§ **Task description**: Set down exactly the lines in the records below that run from the line with "Calculations on the (001) surface of NiAs2" to the line with "intermetallic Co3IrPt4 &", inclusive, and nothing more.

§ **Data provided**:
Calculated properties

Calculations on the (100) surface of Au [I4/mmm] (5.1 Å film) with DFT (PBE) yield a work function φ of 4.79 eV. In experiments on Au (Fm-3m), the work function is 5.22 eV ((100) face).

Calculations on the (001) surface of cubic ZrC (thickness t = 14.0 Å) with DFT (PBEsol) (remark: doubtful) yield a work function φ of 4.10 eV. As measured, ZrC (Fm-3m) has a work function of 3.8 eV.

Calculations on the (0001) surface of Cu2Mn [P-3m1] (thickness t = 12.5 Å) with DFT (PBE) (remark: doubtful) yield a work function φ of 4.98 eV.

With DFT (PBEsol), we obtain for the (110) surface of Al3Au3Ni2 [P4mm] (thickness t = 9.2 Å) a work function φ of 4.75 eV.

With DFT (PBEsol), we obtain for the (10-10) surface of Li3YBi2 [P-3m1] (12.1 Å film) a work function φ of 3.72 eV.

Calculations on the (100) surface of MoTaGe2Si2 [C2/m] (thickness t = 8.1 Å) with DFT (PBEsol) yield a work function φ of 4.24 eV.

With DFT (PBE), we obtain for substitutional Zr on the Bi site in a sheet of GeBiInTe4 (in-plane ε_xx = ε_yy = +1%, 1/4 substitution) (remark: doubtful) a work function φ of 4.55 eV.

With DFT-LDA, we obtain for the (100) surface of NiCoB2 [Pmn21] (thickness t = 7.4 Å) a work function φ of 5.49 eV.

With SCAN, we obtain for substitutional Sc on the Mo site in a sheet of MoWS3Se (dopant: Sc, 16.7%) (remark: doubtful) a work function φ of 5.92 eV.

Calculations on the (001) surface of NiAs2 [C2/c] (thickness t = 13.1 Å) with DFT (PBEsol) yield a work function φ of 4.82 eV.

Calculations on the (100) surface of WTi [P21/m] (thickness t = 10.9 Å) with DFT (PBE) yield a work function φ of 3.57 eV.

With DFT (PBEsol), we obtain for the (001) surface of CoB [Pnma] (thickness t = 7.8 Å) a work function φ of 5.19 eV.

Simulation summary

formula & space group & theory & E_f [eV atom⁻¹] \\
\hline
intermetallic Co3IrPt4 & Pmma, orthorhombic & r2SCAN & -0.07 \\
* * *
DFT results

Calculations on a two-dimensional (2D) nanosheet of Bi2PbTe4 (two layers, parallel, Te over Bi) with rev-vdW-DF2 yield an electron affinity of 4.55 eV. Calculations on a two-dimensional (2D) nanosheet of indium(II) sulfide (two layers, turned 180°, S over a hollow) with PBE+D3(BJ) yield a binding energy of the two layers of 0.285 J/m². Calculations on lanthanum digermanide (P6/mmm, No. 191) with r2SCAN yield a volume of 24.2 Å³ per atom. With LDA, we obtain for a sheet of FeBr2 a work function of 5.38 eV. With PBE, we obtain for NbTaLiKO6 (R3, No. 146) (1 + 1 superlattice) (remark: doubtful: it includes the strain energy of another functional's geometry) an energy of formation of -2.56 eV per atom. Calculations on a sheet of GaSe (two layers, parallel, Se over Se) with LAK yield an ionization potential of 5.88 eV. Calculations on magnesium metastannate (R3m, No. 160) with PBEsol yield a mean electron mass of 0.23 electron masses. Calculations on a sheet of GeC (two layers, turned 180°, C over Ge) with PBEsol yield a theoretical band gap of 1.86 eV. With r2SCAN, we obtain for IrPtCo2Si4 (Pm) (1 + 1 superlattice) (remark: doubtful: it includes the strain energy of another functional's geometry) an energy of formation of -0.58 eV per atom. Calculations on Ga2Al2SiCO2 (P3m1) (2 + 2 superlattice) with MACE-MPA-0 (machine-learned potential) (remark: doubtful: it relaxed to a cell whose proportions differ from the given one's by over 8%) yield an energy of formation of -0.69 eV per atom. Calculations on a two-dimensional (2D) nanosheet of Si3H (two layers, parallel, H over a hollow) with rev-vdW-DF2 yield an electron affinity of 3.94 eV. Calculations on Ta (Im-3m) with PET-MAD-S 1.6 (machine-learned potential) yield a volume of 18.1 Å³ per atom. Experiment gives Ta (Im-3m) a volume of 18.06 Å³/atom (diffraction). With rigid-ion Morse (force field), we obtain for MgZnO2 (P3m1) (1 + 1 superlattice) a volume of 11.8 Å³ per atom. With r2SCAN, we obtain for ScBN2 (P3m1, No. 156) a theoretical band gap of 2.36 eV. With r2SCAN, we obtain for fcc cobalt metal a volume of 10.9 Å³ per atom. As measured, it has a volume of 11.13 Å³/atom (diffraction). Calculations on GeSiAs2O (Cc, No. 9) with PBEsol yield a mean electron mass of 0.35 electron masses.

§ **Task result**:
Calculations on the (001) surface of NiAs2 [C2/c] (thickness t = 13.1 Å) with DFT (PBEsol) yield a work function φ of 4.82 eV.

Calculations on the (100) surface of WTi [P21/m] (thickness t = 10.9 Å) with DFT (PBE) yield a work function φ of 3.57 eV.

With DFT (PBEsol), we obtain for the (001) surface of CoB [Pnma] (thickness t = 7.8 Å) a work function φ of 5.19 eV.

Simulation summary

formula & space group & theory & E_f [eV atom⁻¹] \\
\hline
intermetallic Co3IrPt4 & Pmma, orthorhombic & r2SCAN & -0.07 \\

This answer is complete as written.